While proposing a framework for accredited investors, SEBI laid out eligibility criteria for both Indian and non-resident Indians and foreign entities.
For Indian individuals, Hindu Undivided Families (HUFs) and Family Trusts, Sebi proposed an annual income of over or equal to Rs 2 crore or net worth over or equal to Rs 7.5 crore with not less than Rs 3.75 crore of financial assets.
Alternatively, such entities with an annual income above or over Rs 1 crore besides net worth higher or equal than Rs 5 crore with not less than Rs 2.5 crore of financial assets may also be eligible.
For trusts and body corporates, proposed asset under management (AUM) and net worth, respectively, is equal to higher than Rs 50 crore.
For NRI and foreign individuals and family trusts, SEBI proposed an annual income of over or equal to USD 3 lakh or net worth over or equal to USD 1 million with not less than USD 5 lakh of financial assets.
These entities with annual income above or over USD 1.5 lakh besides net worth higher or equal than USD 7.5 lakh with not less than USD 3.75 lakh of financial assets may also be eligible.
For trusts and body corporates, proposed AUM and net worth, respectively, is equal to or higher than USD 7.5 million.
Besides, multilateral agencies, sovereign wealth funds, international financial institutions and Category-I foreign portfolio investors may also be eligible.

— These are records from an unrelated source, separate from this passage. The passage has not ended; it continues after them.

Computed values

CH2NH* → CHNH* + H* on Ru(0001); harmonic transition-state theory on RPBE//rev-vdW-DF2; log10 of the forward rate constant in s⁻¹ (200 °C): 12.2; log10 of the forward rate constant in s⁻¹ (300 °C): 12.4; log10 of the forward rate constant in s⁻¹ (400 °C): 12.5; log10 of the backward rate constant in s⁻¹ (300 °C, per site at unit coverages): 7.8; log10 of the reaction probability per collision from the gas (300 °C): 0.0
{"formula": "HfZrS₂TeSe", "sg": "Pm", "case": "superlattice period 2 + 2", "xc": "PBE+D3(BJ)", "volume [Å^3/atom]": 24.6}
{"formula": "GaSe", "case": "2D slab, parallel bilayer, Se-on-Ga stacking", "xc": "HSE06", "calculated band gap [eV]": 2.47}
{"formula": "Cd₃ZnS₂Se₂", "sg": "Pm", "xc": "WC", "volume [Å^3/atom]": 25.4}
{"formula": "Cd₃HgSe₂Te₂", "sg": "P3m1", "xc": "PET-MAD-S 1.6 (machine-learned potential)", "volume [Å^3/atom]": 32.2}
{"formula": "In₂AlGaO₆", "sg": "R3", "case": "superlattice period 2 + 2", "xc": "SevenNet-l3i5 (machine-learned potential)", "volume [Å^3/atom]": 11.0}
{"formula": "Ge₂STe", "sg": "Cm", "xc": "LDA", "CBM effective mass [m₀]": 0.18}
{"formula": "CrMo", "sg": "Cmmm", "case": "superlattice period 1 + 1", "xc": "r2SCAN", "density of electronic states g(E) within roughly 0.4 eV on either side of the Fermi level [states/eV per atom]": 0.725, "orientationally averaged unscreened plasma frequency [eV]": 7.439, "ρ_0λ averaged over transport directions [10⁻¹⁶ Ω m²]": 6.152}
{"formula": "Al4N2PAs", "sg": "Pm", "xc": "MACE-MPA-0 (machine-learned potential)", "volume [Å^3/atom]": 15.6}
{"formula": "FeCoPt₄Ni₂", "sg": "Pmmm", "case": "superlattice period 2 + 2", "xc": "PBEsol", "avg. distance from Co to its 12 NNs [angstrom]": 2.635}
{"formula": "NbSSe", "case": "2D slab, bilayer, 180° twist, Se on top of S", "xc": "PBE+D3(BJ)", "cell parameter a [angstrom]": 3.365, "average nearest-neighbor distance ⟨d_NN⟩ [angstrom]": 2.508, "vertical distance between the top and bottom atoms [angstrom]": 9.817, "spacing d between monolayer centers in the bilayer [angstrom]": 6.571}
{"formula": "RbKNb₂O₆", "sg": "Pma2", "case": "superlattice period 2 + 2", "xc": "PBE", "E_form [eV atom⁻¹]": -2.52}
{"formula": "Fe4Co2AgAu", "sg": "Pmmm", "case": "1 + 1 superlattice", "xc": "PBEsol", "net spin moment [Bohr magnetons per atom]": 1.76}
{"formula": "VS2", "case": "sheet", "xc": "LDA", "density of electronic states g(E) within roughly 0.2 eV on either side of the Fermi level [states/eV per atom]": 0.908, "maximum local spin moment [μ_B]": 0.006}
{"formula": "HfSeS", "sg": "P3m1", "case": "superlattice period 1 + 1", "xc": "PET-OMAD-S+D3(BJ) (machine-learned potential)", "K_0 [GPa]": 45}
{"formula": "CoPtNi₂Cu₂", "sg": "P3m1", "case": "superlattice period 1 + 1", "xc": "r2SCAN+rVV10", "net spin moment [Bohr magnetons per atom]": 0.54}
{"formula": "AlGaP2", "sg": "P-4m2", "case": "3 + 3 superlattice", "xc": "MACE-MPA-0+D3(BJ) (machine-learned potential)", "volume [Å^3/atom]": 20.2}
{"formula": "NiRuSi₄", "sg": "P4/nmm", "case": "superlattice period 2 + 2", "xc": "PBEsol", "mass density [g/cm^3]": 5.428, "average nearest-neighbor distance ⟨d_NN⟩ [angstrom]": 2.368, "cell parameter a [angstrom]": 3.818, "cell parameter along the c axis [angstrom]": 11.42, "avg. distance from Ni to its 8 NNs [angstrom]": 2.334, "avg. distance from Ru to its 8 NNs [angstrom]": 2.436}
{"formula": "L10 NiPd", "sg": "P4/mmm", "case": "1 + 1 superlattice", "xc": "MEAM (force field)", "volume [Å^3/atom]": 13.1}
{"formula": "CdBr₂", "case": "2D slab, bilayer, parallel stacking, Br above subsurface Br", "xc": "HSE06", "calculated band gap [eV]": 4.26}
{"formula": "Ti2TaNbCu2Ru2", "sg": "Pmm2", "case": "2 + 2 superlattice", "xc": "r2SCAN", "volume [Å^3/atom]": 14.9}
{"formula": "Sn₂GeSi", "sg": "P-4m2", "xc": "PBEsol", "E_form [eV atom⁻¹]": 0.08}
{"formula": "InGa₃P₄", "sg": "Pmm2", "xc": "PET-OMAD-S (machine-learned potential)", "volume [Å^3/atom]": 21.3}
{"formula": "La₂ScAlO₆", "sg": "P4/mmm", "case": "superlattice period 2 + 2", "xc": "r2SCAN", "CBM effective mass [m₀]": 0.65}
{"formula": "WMo₃", "sg": "P4/mmm", "xc": "PBE", "E_form [eV atom⁻¹]": -0.01}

DFT results

| compound | space group | case | method | remark | result |
|---|---|---|---|---|---|
| o-hafnium oxide | No. 29 | Al at the Hf position complexed with Si at the Hf position | PBE0 | - | complex binding energy (Al_Hf[0] + Si_Hf[0] → (Al_Hf-Si_Hf)[0], positive = bound) 0.69 eV; complex binding energy (Al_Hf[1-] + Si_Hf[0] → (Al_Hf-Si_Hf)[1-], positive = bound) 0.72 eV; complex binding energy (Al_Hf[1-] + Si_Hf[2-] → (Al_Hf-Si_Hf)[3-], positive = bound) 0.38 eV |
| monoclinic zirconia | - | C at the O position complexed with Si at the Zr position | HSE06 hybrid DFT | - | complex binding energy (C_O[3+] + Si_Zr[0] → (C_O-Si_Zr)[3+], positive = bound) 2.81 eV; complex binding energy (C_O[2+] + Si_Zr[0] → (C_O-Si_Zr)[2+], positive = bound) 3.03 eV; complex binding energy (C_O[2-] + Si_Zr[0] → (C_O-Si_Zr)[2-], positive = bound) 0.97 eV |
| monoclinic gallium oxide | - | In at the Ga position complexed with a missing Ga atom | r2SCAN meta-GGA | In_Ga–v_Ga(+1) can rearrange into a lower defect; In_Ga–v_Ga can rearrange into a lower defect; the host may rearrange around In_Ga–v_Ga(+1); v_Ga(+1) can rearrange into a lower defect; the host may rearrange around v_Ga(+1); v_Ga can rearrange into a lower defect | complex binding energy (In_Ga[0] + v_Ga[1+] → (In_Ga-v_Ga)[1+], positive = bound) -0.51 eV |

1. C12H13N3O5 (P-1): HSE06 calculated band gap 4.1 eV
2. manganese cobalt platinum nitride (Mn2CoPtN) (P4/mmm): r2SCAN calculated band gap 0.0 eV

fcc Ir(111) with 3.9 O atoms per nm², deposited at random and annealed, mean of 2 samples, 102 Å² surface cell; PBEsol + spin-orbit coupling + Boltzmann transport (remark: the same calculation in r2SCAN missed its lab check); non-specularity 1 − p of electron scattering (0 if specular) 0.898; (ρ − ρ$_{bulk}$)·d per surface of a thick film 5.60 μΩ cm nm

{"compound": "ZrHfCo4Si4", "space_group": "Cmmm", "system": "-3% uniaxial strain along [010]", "method": "DFT (PBE)", "volume per atom [Å³ per atom]": 13}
We ran DD-PBE0 on HSE06 geometries on the In_Si–V_Si center in Si (charge -1, spin 1, about D3d symmetry, nucleus: Si with 3 Si at 2.35 to 2.39 Å and 1 In at 2.83 Å, with the most spin, mean of 6 alike) and found that its net spin on the atom (in its Voronoi cell) is 0.181 electrons. We ran HSE06-D3(BJ)//r²SCAN+rVV10 with a ωB97M-V cluster correction on the etch step (*O)SiF3 + HF(g) + HF(g) → *OH + HF(g) + SiF4(g) (HF breaking the last Si-O back bond, with a second HF as the proton's relay; once the site has reacted with 1 HF) on α-quartz SiO2(0001) with 9.7 F per nm² (1.44 nm² cell) (remark: not checked against measurements) and found that its reaction energy (from the separated reactants to the separated products) is -0.08 eV, its reaction energy (from the separated reactants to the adsorbed products, before desorption) is -0.86 eV and its desorption energy of both gaseous products is 0.78 eV. We ran PBEsol ΔSCF on r²SCAN geometries on the Ge_Si–V_N center in beta-Si3N4 (charge -1, on the N site with 3 Si at 1.73 to 1.74 Å, atom: N with 2 Si at 1.69 to 1.70 Å and 1 Ge at 1.89 Å, 1.9 Å from the defect) (remark: such values missed their lab check) and found that its core-level N 1s binding-energy shift (relative to the same site in the perfect crystal) is -1.04 eV and its core-level N 1s binding-energy shift (relative to the mean over N's sites in the perfect crystal) is -1.32 eV. We ran PBEsol on HSE06 geometries on interstitial C next to interstitial C in 4H-SiC (P63mc) (4H polytype, charge +1, spin 1/2, about Cs symmetry, nucleus: C with 2 C at 1.32 to 1.39 Å and 1 Si at 1.78 Å, part of the defect and with the most spin) and found that its isotropic ¹³C hyperfine coupling a is 3.59 MHz, its axial ¹³C hyperfine coupling b (A∥ = a + 2b) is 21.8 MHz and its net spin on the atom (in its Voronoi cell) is 0.174 electrons.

The regulator said the accreditation once granted shall be valid for one year from the date of accreditation.
SEBI also proposed a procedure to avail accredited investor status for specific financial products and services.

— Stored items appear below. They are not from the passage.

r2SCAN+rVV10 gives perovskite TmCoO3 a theoretical density of 9.30 g/cm3 and an energy relative to competing phases of -27 meV/atom.
r2SCAN+rVV10 gives MgCdZn$_2$Te$_4$ (space group I$\bar{4}$, #82) a calculated lowest direct bandgap of 1.91 eV.
r2SCAN gives Ti$_2$GaC MAX phase a formation enthalpy of -0.85 eV per atom.
r2SCAN+D4 gives Y$_3$C (space group C2/m, #12) a weighted surface energy γ̄ (Wulff shape) of 1.04 J m-2, a percentage area of the main crystallographic form in the equilibrium habit of 25 %, a flatness of the equilibrium crystal shape of 1.17, an elongation of the Wulff shape of 1.02, a sphericity Ψ of the equilibrium particle shape of 0.94 and an energy of formation for a particle 5 nanometres in size of -0.049 eV per atom.
r2SCAN predicts that a (001) slab of K2NiF4-type Ca$_2$SiO$_4$ has an E$_{vac}$ − E$_{VBM}$ of 4.07 eV.
r2SCAN predicts that Sc$_4$SiS$_3$ (space group I4/mmm, #139) has a V/N of 18.4 Å³/atom.
r2SCAN+rVV10 predicts that the (-111) surface of Ag8Hg3Sn4NbSe16 (space group P1) (remark: perhaps lowered by a distortion) has a surface energy per unit area of 0.27 J m-2.
r2SCAN gives a (001) slab of Pd$_5$PbSi (space group P4/mmm, #123) a H adsorption energy (r2SCAN) of -0.47 eV, an O adsorption energy (r2SCAN) of 0.87 eV and a r2SCAN adsorption energy of H relative to that of O of -1.33 eV.
r2SCAN+rVV10 gives Rb$_2$Sn$_2$(NH$_3$) (space group P2$_1$/c, #14) a bulk modulus B of 15 GPa.
r2SCAN predicts that Mg$_3$ZnS$_4$ (space group Pm$\bar{3}$m, #221) has a shear elastic modulus of 56 GPa and an E of 138 GPa.
HSE06 predicts that BiSb$_2$Te$_3$ (space group P$\bar{3}$m1, #164) has a formation enthalpy of -0.15 eV per atom.
r2SCAN+rVV10 predicts that Ru$_5$Rh$_7$ (space group Amm2, #38) has a formation enthalpy of 0.02 eV per atom.
r2SCAN gives Ti$_{15}$TaS$_{32}$ (space group R$\bar{3}$m, #166) a bulk modulus B of 54 GPa.
r2SCAN gives a (110) slab of CsSrH$_3$ (space group Pm$\bar{3}$m, #221) a surface energy per unit area of 0.43 J m-2.
the study of a defect (r2SCAN, against HSE06's band edges) predicts that the Ag interstitial in β-YF$_3$ has a defect formation enthalpy at mid-gap E$_F$ under the growth conditions most favourable to the defect of 4.48 eV and an interstitial formation energy at mid-gap (elemental reference) of 4.48 eV.
r2SCAN+rVV10 gives Br2HNd (space group P63/mmc, #194) a bulk modulus B of 28 GPa.
r2SCAN predicts that a (001) slab of ScZr$_4$N$_5$ (space group I4/m, #87) (remark: on (001), O next to Zr, H to N) has a r2SCAN final-state (FS) energy of H$_2$O split into neighbouring adsorbates of -0.93 eV.
r2SCAN+rVV10 predicts that the (0001) surface of Pt3Se4 (space group R-3m) has a surface energy per unit area of 0.29 J m-2.
HSE06 predicts that GaTaO$_3$ (space group C2/m, #12) has a calculated lowest direct bandgap of 3.21 eV, a bandgap calculated with spin–orbit coupling (SOC) of 3.05 eV, a theoretical density of 5.61 g/cm3 and an energy relative to competing phases of 147 meV/atom.
HSE06 predicts that Ag$_{24}$AuP$_7$Te$_{32}$ (space group P1, #1) has a calculated energy gap of 0.26 eV.
r2SCAN+U+rVV10 gives CaMn$_5$I$_{12}$ (space group C2/m, #12) a shear elastic modulus of 10 GPa and an E of 25 GPa.
r2SCAN+rVV10 gives a neutral Zn monovacancy in Ag$_2$ZnSnSeS$_3$ (space group Cm, #8) (Zn-rich) a ΔE$_f$ of 2.80 eV.
r2SCAN predicts that the B interstitial in Mg$_3$Si$_2$ (space group P4/mbm, #127) has a B–host binding energy for a single guest atom of -1.29 eV, a ΔV on adding one B atom of 8.9 Å^3 and a difference in total cell magnetic moment (with minus without one interstitial B atom) of 0.00 μB.
r2SCAN predicts that the (0001) surface of Li3Pd3Tl2 (space group R3m) has an O adsorption energy (r2SCAN) of -0.44 eV, a r2SCAN-calculated adsorption energy E$_{ads}$ for CO of -1.37 eV and a difference in adsorption energy (O minus CO) at the r2SCAN level of 0.926 eV.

It also said the accreditation of investors may be carried out through “Accreditation Agencies” which may be the market infrastructure institutions or their subsidiaries.

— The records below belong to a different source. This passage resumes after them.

Q: What does r²SCAN+U give for MgInVO4 (P4122) (remark: without LO-TO splitting)?
A: The highest phonon wavenumber at q = 0 (without LO–TO splitting) is 691 cm^-1.

Task: estimate the r²SCAN+U result for double perovskite yttrium nickel manganite (600 K).
Answer: median MFP of heat-carrying phonons 21 nm, median group velocity of heat-carrying phonons 3.6 km s⁻¹ and median τ of heat-carrying phonons 4.7 ps

Task: estimate the r2SCAN meta-GGA result for tetragonal Ag6GeO4(SeO4) (I4_1/amd) (300 K).
Answer: phononic part of the thermal conductivity 1.0 W/(m·K), isotopically pure lattice thermal conductivity 1.0 W/(m·K), lattice thermal conductivity at a grain size of 100 nm 0.94 W/(m·K), thermal diffusivity due to phonons 0.43 mm²/s, constant-volume volumetric heat capacity ρc_v 2.36 MJ/(m³ K) and heat-capacity-weighted mean anharmonic linewidth relative to frequency (%) 5.4

Q: What does HSE06 + spin-orbit coupling give for electrons in hexagonal barium dibromide (P-62m)?
A: The thermopower at 600 K for a doping level of 1e+18 cm⁻³ is -506 μV K⁻¹, the thermopower at 600 K for a doping level of 1e+19 cm⁻³ is -310 μV K⁻¹ and the thermopower at 600 K for a doping level of 1e+20 cm⁻³ is -134 μV K⁻¹.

According to HISS, As on Ga's site near the interface of Al2O3 on As-terminated In0.5Ga0.5As(001) (2.2 Å into the In0.5Ga0.5As from interface 2, the lower As-terminated (001) face of In0.5Ga0.5As against Al2O3, at a site bonded to 4 As) (remark: one site in one model; shallow levels aren't counted; includes a wider rearrangement of the stack) has a stable charge state at the VBM of In0.5Ga0.5As of 2 e and a charge state with the lowest formation energy for EF at the CBM of In0.5Ga0.5As of 0.00 e.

First-principles data

tetragonal intermetallic Pt2NiCu9 (P4/mmm) | SevenNet-0 (machine-learned potential) | bulk modulus: 162 GPa
tetragonal Li4SO (P4/mmm) | GGA-PBEsol | volume: 11.4 Å³ per atom
hexagonal WSiC2(11-20) surface (P6_3mc), 4.7 Å film | MACE-MPA-0 (machine-learned potential) | surface energy: 2.14 J/m²
2H-LiNbS2(11-20) surface, 6.7 Å film | GGA-PBE | electron affinity: 3.86 eV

r2SCAN+D3(BJ) gives phosphorus replacing sulfur in triclinic ordered ReS0.5Te1.5 (space group P-1) (substituted fraction x = 1/6) a unit-cell edge length a of 6.906 angstrom, a lattice parameter b of 6.834 angstrom, a unit-cell parameter c of 7.110 angstrom, a mean dopant–neighbour distance over the 3 closest atoms of 2.376 angstrom and a relative change in mean atomic volume of -1.448 %.
PBEsol gives gold replacing copper (6-fold site) in rhombohedral nickel copper sulfide (Ni3Cu3S8) (space group R-3m) (substituted fraction x = 1/6) an average DOS within approximately ±0.4 eV of the Fermi level of 0.626 states/eV per atom.
HSE06 gives a (010)-oriented film of hafnium copper germanide (Hf2CuGe) (ca. 8 Å thick, in the ordered crystal's own setting, outermost Cu sites occupied by Ni) a theoretical energy band gap of 0.00 eV.
MACE-MPA-0 (machine-learned potential) predicts that Sr4IrRuO8 (space group Cmmm) has a maximum phonon frequency at Γ (simulation cell) of 708.6 1/cm.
compound; space group; case; functional; electron band mass [m_e]
WHfO5; Pmm2; biaxially strained by +2% in the (001) plane; DFT (r2SCAN); 0.76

Computed values

formula; space group; theory; remark; ΔE_mix vs. P-3m1 Ti2C and P-3m1 Ta2C [meV atom⁻¹]
Ta5Ti3C4; Cm; PBEsol; doubtful: the cell and its end members may not have kept one structure; 5.773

Calculated properties

trigonal LiYbAg2Sb2 (P-3m1)
functional: PET-OMat-S (machine-learned potential)
E_f: -0.49 eV atom⁻¹

tetragonal ordered HfFeIrAl0.5Ga0.5 (P-4m2), (2,2) superlattice
functional: HSE06 hybrid DFT
volume: 14.5 Å^3/atom

PbTiS3 (Pm-3m)
functional: r2SCAN meta-GGA
calculated Eg: 0.00 eV

Ru4SiGe (Pmc21), 1 + 1 superlattice
functional: DFT (PBEsol)
calculated Eg: 0.00 eV

O1-NiO2 (P-3m1)
functional: rVV10
volume: 10.0 Å^3/atom

orthorhombic InAu2Sb (Amm2)
functional: BEEF-vdW
volume: 23.5 Å^3/atom

Sc4AuCuAgCd (R3m), 1 + 1 superlattice
functional: SevenNet-0 (machine-learned potential)
Debye characteristic temperature from elastic data: 156.3 K

GaVO4 (I-4)
functional: HSE06+BSE
binding energy of the first direct exciton: 2.706 eV
excitation energy of the lowest-lying bright excitonic state: 3.145 eV
lowest photon energy hν with α ≥ 10 μm⁻¹: 3.079 eV
R(589 nm): 8.916 %
589 nm refractive index: 1.851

Investors such as central and state governments, developmental agencies and funds set up by the government, multilateral agencies, sovereign wealth funds, qualified institutional buyers (QIBs) shall not be required to obtain an accreditation certificate from the accreditation agencies.
Accredited investors participating in existing financial products/services shall have the option to choose the benefit of lower ticket size or flexible regulatory framework, as may be appropriate for them.
Further, each investment product/service provider shall have the flexibility to stipulate additional criteria or conditions, over and above the eligibility criteria specified by Sebi, to avail regulatory relaxations.
SEBI also proposed that in addition to participation of accredited investors in existing products/ services, a framework for introduction of new products which are to be offered exclusively to such investors may be enabled.
SEBI noted a number of investment products/services are regulated by Sebi, such as schemes of mutual funds, real estate investment trust, infrastructure investment trust, alternative investment funds, venture capital funds, portfolio management service, among others.
Often, prospective investors in the securities market are introduced to these investment products/services through distributors or friends/acquaintances.
These introducers or distributors may not always be able to sufficiently educate the prospective investor regarding the risk-return profile of the product/service being marketed or its appropriateness as compared to the financial goals of the prospective investor.